One of the most violent and dangerous places in the world today is Syria.  The images of the atrocities committed in that place, and across the Middle East, reveal to the entire world the gravity of this desperate situation.  Is it any wonder, then, that the Latin Patriarchate of Jerusalem has struggled internally to find unity and fruitfulness in these days?  A strong and vital Church in that region of the world would have the power to stave off the evil that threatens so many.  Is it any wonder, then, that the Evil One would work so very hard to divide the Church in that place?  Is it any surprise to us, however, that Archbishop Pierbattista Pizzaballa should suffer so much to bring unity and stability to that historic diocese?  Or think about the great evil of abortion in our own part of the world.  Are we not also lulled into complacency, preferring “not to see all this,” and “persuaded that things cannot be so bad”?
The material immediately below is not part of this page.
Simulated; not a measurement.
{"formula": "CsCaPS4", "space_group": "P2_1/m", "property": "refractive index and optical absorption", "method": {"name": "r²SCAN+rVV10 by independent particles, moved to HSE06's gap, without excitons, local fields, phonons or spin–orbit coupling", "program": "dft", "known_error": "In our tests on 54 crystals with direct gaps over 1.2 eV, it missed the refractive index measured below the gap by 3% on average, while Abbe numbers were about a quarter too high, and absorption near the edge was often only half the measured."}, "notes": ["The onsets share the error of HSE06's gap. In our tests on 150 semiconductors to which it gave 1 to 4 eV, HSE06 missed the measured gap by 0.3 eV on average, and was up to about 1 eV too narrow in ionic ones.", "Coordinates of k are in the reciprocal axes of the conventional cell.", "The remaining notes are on the crystal's structure and ground state.", "The gap in r²SCAN+rVV10 is typically 20 to 30% too narrow, by our tests."], "values": {"refractive_index_at_long_wavelengths": 2.06, "electronic_permittivity": 4.23, "refractive_index_at_589_nm": 2.12, "refractive_index_at_589_nm_by_polarisation": {"at 44° from c": 2.1, "along b": 2.12, "at 25° from a": 2.15}, "birefringence_at_long_wavelengths": 0.043, "birefringence_at_589_nm": 0.053, "abbe_number": 23, "onset_of_direct_absorption_at_1_per_μm_eV": 4.19, "onset_above_band_gap_eV": 0.4, "onset_of_direct_absorption_at_10_per_μm_eV": 4.61, "direct_absorption_at_589_nm_per_μm": 0, "efficiency_of_an_ideal_solar_cell_0.5_μm_thick_by_direct_absorption_percent": 0.0}, "structure": {"cell": {"a": 6.349, "b": 6.716, "c": 9.302, "beta": 109.45}, "sites": [["Cs", "2e", 0.216, 0.25, 0.4295], ["Ca", "2e", 0.2693, 0.25, 0.9574], ["P", "2e", 0.6962, 0.25, 0.8273], ["S", "2e", 0.8898, 0.25, 0.0515], ["S", "2e", 0.8859, 0.25, 0.6887], ["S", "4f", 0.5097, 0.506, 0.2117]], "relaxed_in": "r²SCAN+rVV10", "starting_structure": "a calculated one from the Alexandria database"}, "ground_state": {"method": "r²SCAN+rVV10", "program": "dft", "energy_above_hull_meV_per_atom": 0, "magnetic_order": "none"}, "notes_on_the_results": {"notes": ["Every transition is moved up by 0.75 eV, which makes the least direct gap 3.88 eV, as in HSE06. The band gap in HSE06 is 3.79 eV, and without phonons nothing is absorbed between the two.", "The transition across r²SCAN+rVV10's least direct gap, at the zone-boundary point k = (0.5, 0, 0), is forbidden or nearly so: its Kane energy 2|p|²/m is under 0.01 eV. The first transition at that point whose mean Kane energy is 1 eV or more lies 1.22 eV higher.", "Direct absorption that is under 1 per μm, but can still matter in a thick piece, begins at the least direct gap of 3.88 eV.", "Some polarisation reaches 1 per μm at 4.11 eV, and at 4.46 eV all of them do, a spread of 0.35 eV. The first polarisation lies along b and the last at 52° from a, 90° apart.", "Up to 11 eV, the mean ε₂, smoothed by 0.1 eV, has peaks of 6.5 at 7.2 eV and 6.8 at 8.8 eV."]}, "run_times": {"this_property": ["HSE06 single point with band energies (14 atoms, 18 k-points, bands at 7 k-points): 16 s on 16 vCPUs (Intel Xeon).", "r²SCAN+rVV10 single point with independent-particle optics (14 atoms, 54 k-points, 126 bands, k·p interpolation between the k-points): 95 s on 4 vCPUs (Intel Xeon).", "r²SCAN+rVV10 single point with independent-particle optics (14 atoms, 54 k-points, 1 k-point for the optics, 40 empty bands): 41 s on 4 vCPUs (Intel Xeon).", "Together these used 13 vCPU-minutes."]}}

You have heard the expression before: “all that is necessary for the triumph of evil is that good men do nothing.”  Those words are often attributed to the Irish philosopher, Edmund Burke.  But if you read the works of Edmund Burke, you will not find those words anywhere.  What Burke actually wrote was:

“When bad men combine, the good must associate; else they will fall, one by one, an unpitied sacrifice in a contemptible struggle.” 

We cannot defeat evil simply by “doing something.”  We associate.  We gather together.  We are brought together in communion, or we perish.  We associate in communion with Jesus Christ and each other, or we die.  There is no other path for human flourishing and the victory of God.

What a tremendous inspiration then, to read the words of Archbishop Pizzaballa in his letter to his diocese at the beginning of the Lenten Season: “I decided to convene a gathering of all the diocesan priests of the Latin Patriarchate.”  He chose, at that time, to offer insights and to listen to their own suggestions and opinions.  He shared the great joy in seeing “that those gathered were committed to working through these problems, willing to face honestly the reality and ready to engage whole heartedly in the necessary steps to set us back on the right path.”  This is the association and communion that allows “the divine power to destroy strongholds” (2 Corinthians 10:4).  

This association and communion, of course, goes back to the very foundations of the Church.  The disciples, in the Passion narrative this morning, have totally failed our Lord and flagged in the generosity God called them to.  Yet show me these men in fifty days plus three, gathered together in the Upper Room with Our Lady, when the fire of the Holy Spirit falls upon them and sends them out as witnesses to the ends of the earth!  These are the same men that will gather together, day by day, united in the breaking of the bread “with glad and generous hearts” (see Acts 2:43-47).  Daily did our Lord add to the number and the vitality of those who gathered in His name!  They were united together in the Blessed Sacrament of the Eucharist, and that is what enabled them to transform the world as they knew it.  

As we enter into this, the most holy of all weeks of the Liturgical Year, we are invited to share in that same source of strength, power and love.  Our Lord comes to us here, to this altar, and pours out His Body and His Blood for us, to bring us together and allow us to accomplish His great work in whatever corner of His Kingdom He sends us to.  This morning, we pray:


Lord Jesus Christ, may your Divine Blood course through our veins, and flow deeply into every dimension of our lives, so that we may live the generosity of the cross at every moment of this Holy Week.